Greg Anderson Elysee has, once again, managed to bottle lightning with the latest edition in his Is’nana serial, if they are to be called that. The stories are most certainly not linear or chronological, which is part of the fun of following along. The deeper in you get, the harder it is to tell where you began and where you will end next, like actually being caught in the web of the famed trickster himself, Anansi.
Let me explain. Artist George Gant’s style in this comic was so light and fresh! It has the quality of cartoons from days gone by, but not insomuch as it felt exploitative of nostalgia, like most of modern media (yes, I’m looking at you Star Wars). The art in this book felt like watching Tiny-Toon Adventures, the ORIGINAL Animaniacs, and Tazmania, back to back after school with a Sunny-D, DunkAroos while arguing with your BFF’s om 3-way about who they’d rather add to the crew: Blossom Russo, or Clarissa Darling (the answer is Blossom… obvs).

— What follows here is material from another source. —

1.0}, "counts_as_the_interface": true, "energy_eV": {"r2SCAN": 0.18}, "band_offset_shift_eV": {"r2SCAN": null}}, {"relaxed_in": "r2SCAN", "place": "the first atomic layer of Si", "sort": "in place of Si", "height_over_the_boundary_A": -1.0, "neighbours": "1 Ge at 2.55 Å and 3 Si at 2.55 to 2.57 Å", "replaces_atom": 105, "moment_muB": {"r2SCAN": 0.9}, "counts_as_the_interface": true, "energy_eV": {"r2SCAN": 0.03}, "band_offset_shift_eV": {"r2SCAN": null}}, {"relaxed_in": "r2SCAN", "place": "the interface", "sort": "as an interstitial", "height_over_the_boundary_A": -0.9, "neighbours": "9 Si at 2.51 to 2.79 Å and 1 Ge at 2.76 Å", "counts_as_the_interface": true, "energy_eV": {"r2SCAN": -0.02, "HSE06": 0.02}, "band_offset_shift_eV": {"r2SCAN": null, "HSE06": null}}, {"relaxed_in": "r2SCAN", "place": "the first atomic layer of Si₀.₇₅Ge₀.₂₅", "sort": "in place of Ge", "height_over_the_boundary_A": 0.9, "neighbours": "3 Si at 2.53 to 2.57 Å and 1 Ge at 2.54 Å", "replaces_atom": 119, "counts_as_the_interface": true, "energy_eV": {"r2SCAN": 0.04}, "band_offset_shift_eV": {"r2SCAN": null}}, {"relaxed_in": "r2SCAN", "place": "the first atomic layer of Si₀.₇₅Ge₀.₂₅", "sort": "in place of Si", "height_over_the_boundary_A": 1.0, "neighbours": "3 Si at 2.52 to 2.57 Å and 1 Ge at 2.58 Å", "replaces_atom": 115, "counts_as_the_interface": true, "energy_eV": {"r2SCAN": 0.0, "HSE06": 0.01}, "band_offset_shift_eV": {"r2SCAN": null, "HSE06": null}}, {"relaxed_in": "r2SCAN", "place": "the second atomic layer of Si₀.₇₅Ge₀.₂₅", "sort": "in place of Si", "height_over_the_boundary_A": 2.9, "neighbours": "3 Si at 2.52 to 2.57 Å and 1 Ge at 2.57 Å", "replaces_atom": 123, "counts_as_the_interface": true, "energy_eV": {"r2SCAN": 0.0, "HSE06": 0.0}, "band_offset_shift_eV": {"r2SCAN": null, "HSE06": null}}, {"relaxed_in": "r2SCAN", "place": "the second atomic layer of Si₀.₇₅Ge₀.₂₅", "sort": "in place of Ge", "height_over_the_boundary_A": 3.0, "neighbours": "3 Si at 2.52 to 2.57 Å and 1 Ge at 2.54 Å", "replaces_atom": 125, "counts_as_the_interface": true, "energy_eV": {"r2SCAN": 0.01}, "band_offset_shift_eV": {"r2SCAN": null}}, {"relaxed_in": "r2SCAN", "place": "the interior of Si₀.₇₅Ge₀.₂₅", "sort": "in place of Ge", "height_over_the_boundary_A": 12.6, "neighbours": "3 Si at 2.51 to 2.57 Å and 1 Ge at 2.53 Å", "replaces_atom": 167, "counts_as_the_interface": false, "energy_eV": {"r2SCAN": 0.0}}, {"relaxed_in": "r2SCAN", "place": "the interior of Si₀.₇₅Ge₀.₂₅", "sort": "as an interstitial", "height_over_the_boundary_A": 12.7, "neighbours": "9 Si at 2.50 to 2.80 Å and 1 Ge at 2.51 Å", "counts_as_the_interface": false, "energy_eV": {"r2SCAN": -0.03}}, {"relaxed_in": "r2SCAN", "place": "the interior of Si₀.₇₅Ge₀.₂₅", "sort": "as an interstitial", "height_over_the_boundary_A": 12.7, "neighbours": "3 Ge at 2.52 to 2.80 Å and 7 Si at 2.52 to 2.81 Å", "counts_as_the_interface": false, "energy_eV": {"r2SCAN": -0.08}}, {"relaxed_in": "r2SCAN", "place": "the interior of Si₀.₇₅Ge₀.₂₅", "sort": "in place of Si", "height_over_the_boundary_A": 12.7, "neighbours": "3 Si at 2.52 to 2.56 Å and 1 Ge at 2.57 Å", "replaces_atom": 163, "counts_as_the_interface": false, "energy_eV": {"r2SCAN": -0.04, "HSE06": -0.04}}], "change_in_an_electrons_potential_energy": {"about": "In r²SCAN, with the dopant on that lowest site: the median over the other atoms in slices of 4 Å, against the deep atoms of Si.", 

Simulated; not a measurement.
{"formula": "Zn2GaCr3Se8", "space_group": "R-3m", "property": "phonon spectrum", "method": {"name": "harmonic phonons by finite displacements in r²SCAN", "program": "The DFT code for the forces and phonopy 4.13 for the interpolation, with our own scripts for the force constants and sums", "known_error": "In our tests of r²SCAN on magnetic insulators, mostly with a U, the highest optical frequency at Γ, without any longitudinal shift, was typically 1% from the measured one and at worst 35% (17 crystals), and the entropy, which lacks the spins' part, up to 22% too low (4)."}, "notes": ["The force constants are from frozen waves at 4 distinct wavevectors, on a superlattice that is at least 14 Å across.", "The LO–TO splitting is from Born charges and ε∞ found by perturbation theory with PBEsol+U, on the crystal as relaxed in PBEsol+U, with a U of 2.8 eV on Cr, so the longitudinal modes and the highest frequency are less sure than the rest.", "The optical frequencies at Γ are without the shift of the longitudinal modes.", "The sums over the modes are given whether or not the crystal survives to each temperature, and leave out anharmonicity, thermal expansion and the spins' part.", "An instability between the calculated wavevectors could be missed, as could a weak one to a uniform strain.", "The Debye temperature is that of a Debye spectrum with the same mean frequency, and can lie far from the usual one, which rests on the sound waves.", "The dispersion's lines are in the reciprocal axes of the conventional cell, and run from Γ up to the wave that doubles the primitive cell. A point with * is interpolated, which is least sure for the lowest branches, and can make a real mode imaginary. At ζ = 0 the longitudinal modes have their shift for that direction.", "Wavevectors q are in the reciprocal axes of the conventional cell.", "The remaining notes are on the crystal's structure and ground state.", "r²SCAN can choose the wrong magnetic order, or give one to a crystal that really has none."], "caution": "The crystal's structure or ground state is in some doubt; see the notes after the results.", "values": {"has_imaginary_modes": false, "highest_frequency_cm-1": 294, "optical_frequencies_at_gamma_cm-1": [78, 78, 84, 96, 96, 97, 105, 105, 106, 132, 132, 134, 134, 146, 148, 148, 175, 176, 176, 181, 181, 189, 196, 199, 199, 215, 215, 215, 222, 230, 235, 235, 243, 264, 264, 285, 286, 286, 293], "highest_longitudinal_frequency_at_gamma_cm-1": 294, "frequencies_at_zone_boundary_cm-1": {"q = (0, 0, 3/2)": [51, 51, 64, 64, 89, 98, 98, 101, 106, 125, 128, 129, 129, 136, 136, 147, 147, 151, 151, 155, 168, 168, 176, 176, 176, 194, 194, 194, 215, 215, 226, 233, 233, 237, 237, 243, 261, 261, 271, 272, 272, 293], "q = (1/2, 0, 1/2)": [52, 52, 72, 74, 78, 90, 94, 97, 108, 119, 122, 128, 130, 134, 138, 142, 146, 148, 151, 152, 170, 171, 174, 177, 192, 198, 198, 205, 205, 205, 207, 232, 233, 237, 247, 253, 254, 260, 270, 274, 289, 290], "q = (0, 1/2, 1)": [67, 68, 73, 77, 91, 102, 103, 103, 107, 118, 119, 123, 125, 126, 142, 144, 145, 146, 150, 152, 168, 172, 177, 179, 186, 194, 197, 202, 207, 208, 210, 233, 234, 237, 247, 251, 261, 263, 265, 271, 276, 278]}, "dispersion_cm-1": {"(ζ, 0, 0)": {"ζ = 0": [0, 0, 0, 78, 81, 84, 96, 97, 97, 105, 105, 106, 132, 132, 134, 135, 146, 148, 148, 175, 176, 176, 181, 182, 189, 196, 199, 204, 215, 215, 215, 222, 230, 235, 235, 243, 264, 275, 285, 286, 287, 293], "ζ = 3/4*": [47, 61, 69, 82, 87, 89, 96, 104, 104, 106, 112, 125, 130, 142, 142, 146, 147, 152, 153, 155, 163, 168, 175, 177, 186, 191, 199, 200, 210, 212, 222, 230, 233, 236, 240, 244, 258, 269, 270, 272, 282, 286], "ζ = 3/2": [67, 68, 73, 77, 91, 102, 103, 103, 107, 118, 119, 123, 125, 126, 142, 144, 145, 146, 150, 152, 168, 172, 177, 179, 186, 194, 197, 202, 207, 208, 210, 233, 234, 237, 247, 251, 261, 263, 265, 271, 276, 278]}, "(ζ, ζ, 0)": {"ζ = 0": [0, 0, 0, 78, 81, 84, 96, 97, 97, 105, 105, 106, 132, 132, 134, 135, 146, 148, 148, 175, 176, 176, 181, 182, 189, 196, 199, 204, 215, 215, 215, 222, 230, 235, 235, 243, 264, 275, 285, 286, 287, 293], "ζ = 1/3*": [59, 72, 78, 78, 90, 92, 97, 99, 102, 105, 125, 127, 134, 136, 137, 140, 146, 150, 152, 154, 158, 169, 177, 181, 193, 194, 200, 201, 205, 206, 207, 232, 235, 236, 249, 250, 259, 262, 270, 276, 277, 281], "ζ = 1/2": [67, 68, 73, 77, 91, 102, 103, 103, 107, 118, 119, 123, 125, 126, 142, 144, 145, 146, 150, 152, 168, 172, 177, 179, 186, 194, 197, 202, 207, 208, 210, 233, 234, 237, 247, 251, 261, 263, 265, 271, 276, 278]}, "(0, 0, ζ)": {"ζ = 0": [0, 0, 0, 78, 78, 84, 96, 96, 97, 105, 105, 106, 132, 132, 134, 134, 146, 148, 148, 175, 176, 176, 181, 181, 189, 199, 199, 212, 215, 215, 215, 230, 230, 235, 235, 243, 264, 264, 286, 286, 287, 294], "ζ = 3/4*": [31, 31, 68, 74, 74, 92, 93, 98, 98, 107, 113, 113, 136, 136, 141, 141, 149, 149, 151, 164, 172, 172, 179, 179, 183, 197, 197, 197, 215, 215, 223, 234, 234, 234, 237, 240, 263, 263, 279, 279, 281, 292], "ζ = 3/2": [51, 51, 64, 64, 89, 98, 98, 101, 106, 125, 128, 129, 129, 136, 136, 147, 147, 151, 151, 155, 168, 168, 176, 176, 176, 194, 194, 194, 215, 215, 226, 233, 233, 237, 237, 243, 261, 261, 271, 272, 272, 293]}}, "density_of_states": {"bin_width_cm-1": 20, "percent_of_modes": [0, 1, 2, 6, 9, 8, 8, 13, 9, 8, 9, 8, 6, 9, 3]}, "mean_frequency_cm-1": 171, "mean_frequency_by_element_cm-1": {"Zn": 141, "Ga": 141, "Cr": 227, "Se": 161}, "debye_temperature_of_the_mean_frequency_K": 328, "widest_gap_cm-1": 0, "zero_point_energy_meV_per_atom": 31.8, "vibrational_free_energy_meV_per_atom": {"50 K": 31, "100 K": 28, "200 K": 10, "298 K": -19, "600 K": -151, "1000 K": -386}, "vibrational_entropy_J_per_K_mol_atoms": {"50 K": 3.0, "100 K": 10.6, "200 K": 23.8, "298 K": 32.8, "600 K": 49.7, "1000 K": 62.3}, "isochoric_heat_capacity_J_per_K_mol_atoms": {"50 K": 6.6, "100 K": 15.5, "200 K": 21.7, "298 K": 23.4, "600 K": 24.5, "1000 K": 24.8}, "isochoric_specific_heat_at_298_K_J_per_g_K": 0.332, "mean_on_site_force_constant_N_per_m": {"Zn": 88, "Ga": 96, "Cr": 172, "Se": 135}, "rms_displacement_along_one_axis_at_298_K_Å": {"Zn": 0.098, "Ga": 0.103, "Cr": 0.08, "Se": 0.083}, "rms_displacement_along_one_axis_at_0_K_Å": {"Zn": 0.046, "Ga": 0.046, "Cr": 0.042, "Se": 0.04}, "rms_displacement_by_axis_at_298_K_Å": {"Zn": {"c": 0.1, "perpendicular to c": 0.097}, "Ga": {"c": 0.089, "perpendicular to c": 0.109}, "Cr": {"c": 0.08, "perpendicular to c": 0.08}, "Se": {"c": 0.083, "perpendicular to c": 0.083}}}, "structure": {"cell": {"a": 7.477, "c": 18.322}, "sites": [["Zn", "6c", 0, 0, 0.376], ["Ga", "3a", 0, 0, 0], ["Cr", "9d", 0.5, 0, 0.5], ["Se", "6c", 0, 0, 0.2411], ["Se", "18h", 0.1551, 0.8449, 0.0879]], "relaxed_in": "r²SCAN", "starting_structure": "a calculated one from the Materials Project"}, "ground_state": {"method": "r²SCAN", "program": "dft", "energy_above_hull_meV_per_atom": 34, "magnetic_order": "antiferromagnetic"}, "notes_on_the_results": {"notes": ["The zone's boundary is listed only where a wave doubles the cell. The softest mode there has 68% of its kinetic energy on Se and 23% on Cr, and moves the atoms mostly perpendicular to c.", "The spectrum has no gap wider than 6 cm⁻¹.", "The forces are those of its calculated antiferromagnetic order at 0 K.", "The remaining notes are on the crystal's structure and ground state.", "Without a U, the gap in r²SCAN of a compound with moments on an open d shell can be several times too narrow."]}, "run_times": {"this_property": ["r²SCAN single point, 48 runs (spin-polarised): from 28 s (28 atoms, 108 k-points) to 4.6 min (56 atoms, 54 k-points) on 16 vCPUs, summing to 1.9 h.", "PBEsol+U single point, 6 runs (28 atoms, 25 k-points, spin-polarised): 20 to 45 s each on 4 vCPUs (AMD EPYC), summing to 2.9 min.", "PBEsol+U single point, 2 runs (28 atoms, spin-polarised): 15 s (64 k-points) and 18 s (128 k-points) on 16 vCPUs (AMD EPYC).", "PBEsol+U search for the lowest filling of the orbitals (28 atoms, 4 k-points, spin-polarised, light settings): 10 s on 4 vCPUs (AMD EPYC).", "PBEsol+U relaxation (28 atoms, 32 k-points, spin-polarised, 5 steps): 14 s on 16 vCPUs (AMD EPYC).", "PBEsol+U single point with band energies, 2 runs (28 atoms, 64 k-points, spin-polarised): 17 s (bands at 3 k-points) and 31 s (bands at 39 k-points) on 16 vCPUs (AMD EPYC).", "PBEsol+U DFPT permittivity and Born charges with their ground state (28 atoms, 64 k-points, further k-points of its own for the field's response, spin-polarised): 9.1 min on 16 vCPUs (AMD EPYC).", "phonopy, phonon spectrum and thermal properties from given force constants (14 atoms): 7 s on 4 vCPUs (AMD EPYC).", "phonopy, phonon density of states from given force constants (14 atoms): 4 s on 4 vCPUs (AMD EPYC).", "phonopy, phonon dispersion from given force constants (14 atoms): 2 s on 4 vCPUs (AMD EPYC).", "Together these used 33 vCPU-hours."]}}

If that reference went way over your head, don’t fret. In short, the art in this book captured the intense joy and insecurity of being a tween. It felt alive on the page. Even the way that Tumfeh, the tar baby, was illustrated, gave me OG Lite Brite vibes. I’m not sure how intentional it was, but the art in this book really managed to capture 90’s after school cartoon joy and I was here for every inking.
None of this is surprising because the artist, George Gant, is impressive and extremely talented. George Gant is a Chicago-based cartoonist and children’s book illustrator. He is the creator of the comic strips Beware of Toddler, The Reset Button, and On the Grind. He is also the artist of the comic strip Angel Face Investigates, which is published weekly in the Beano. I didn’t realize until writing this review that Gant was the illustrator behind Beware of Toddler, and geeked a bit after figuring it out. I am low-key obsessed, as is pretty much any other parent of a toddler who sees their actual life illustrated for the world to see.
Admittedly, there was a time or two where I got lost with the conversation bubbles. While the story was actually pretty light on dialogue, as most of the action was illustrated, a few panels required a second read from me. I tend to read very quickly, so that may be on me, but still worth bringing up.
I have to admit, after the near-perfect narrative and artistic storytelling in the last Is’nana tale, Showtime, I was concerned. I wasn’t sure how Elysée and his team were going to top that. How does one compete with a great story like that? That is the beauty in Birthday Day, they don’t. Elysée and artist George Gant diverted from the world we knew and took us into the childhood of a very young Is’nana and his best friends Lil’ Brer, Coutee, Ndua, and a tar baby named Tumfeh. One of my favorite aspects of the world that Elysée creates is its deep and rich connection to African myth and religion. Like most Black kids my age, I grew up on Br’er Rabbit, and my father was literally the Compton High school mascot, the Tar Baby, but I didn’t understand the significance of any of it then. I love the way Is’nana exposes readers to this world and normalizes non-western mythos.
Overall, Is’nana the Were-Spider: Birthday Day is a touching coming-of-age tale told in a fast, one-off chunk, but still somehow manages to be rich in culture, mythology, and character development. I really don’t know where else you are going to find that. Don’t take my word for it. Pick up a copy. If you haven’t hopped on the Is’nana train, I don’t know what you are waiting for. Climb on into the web with the rest of us.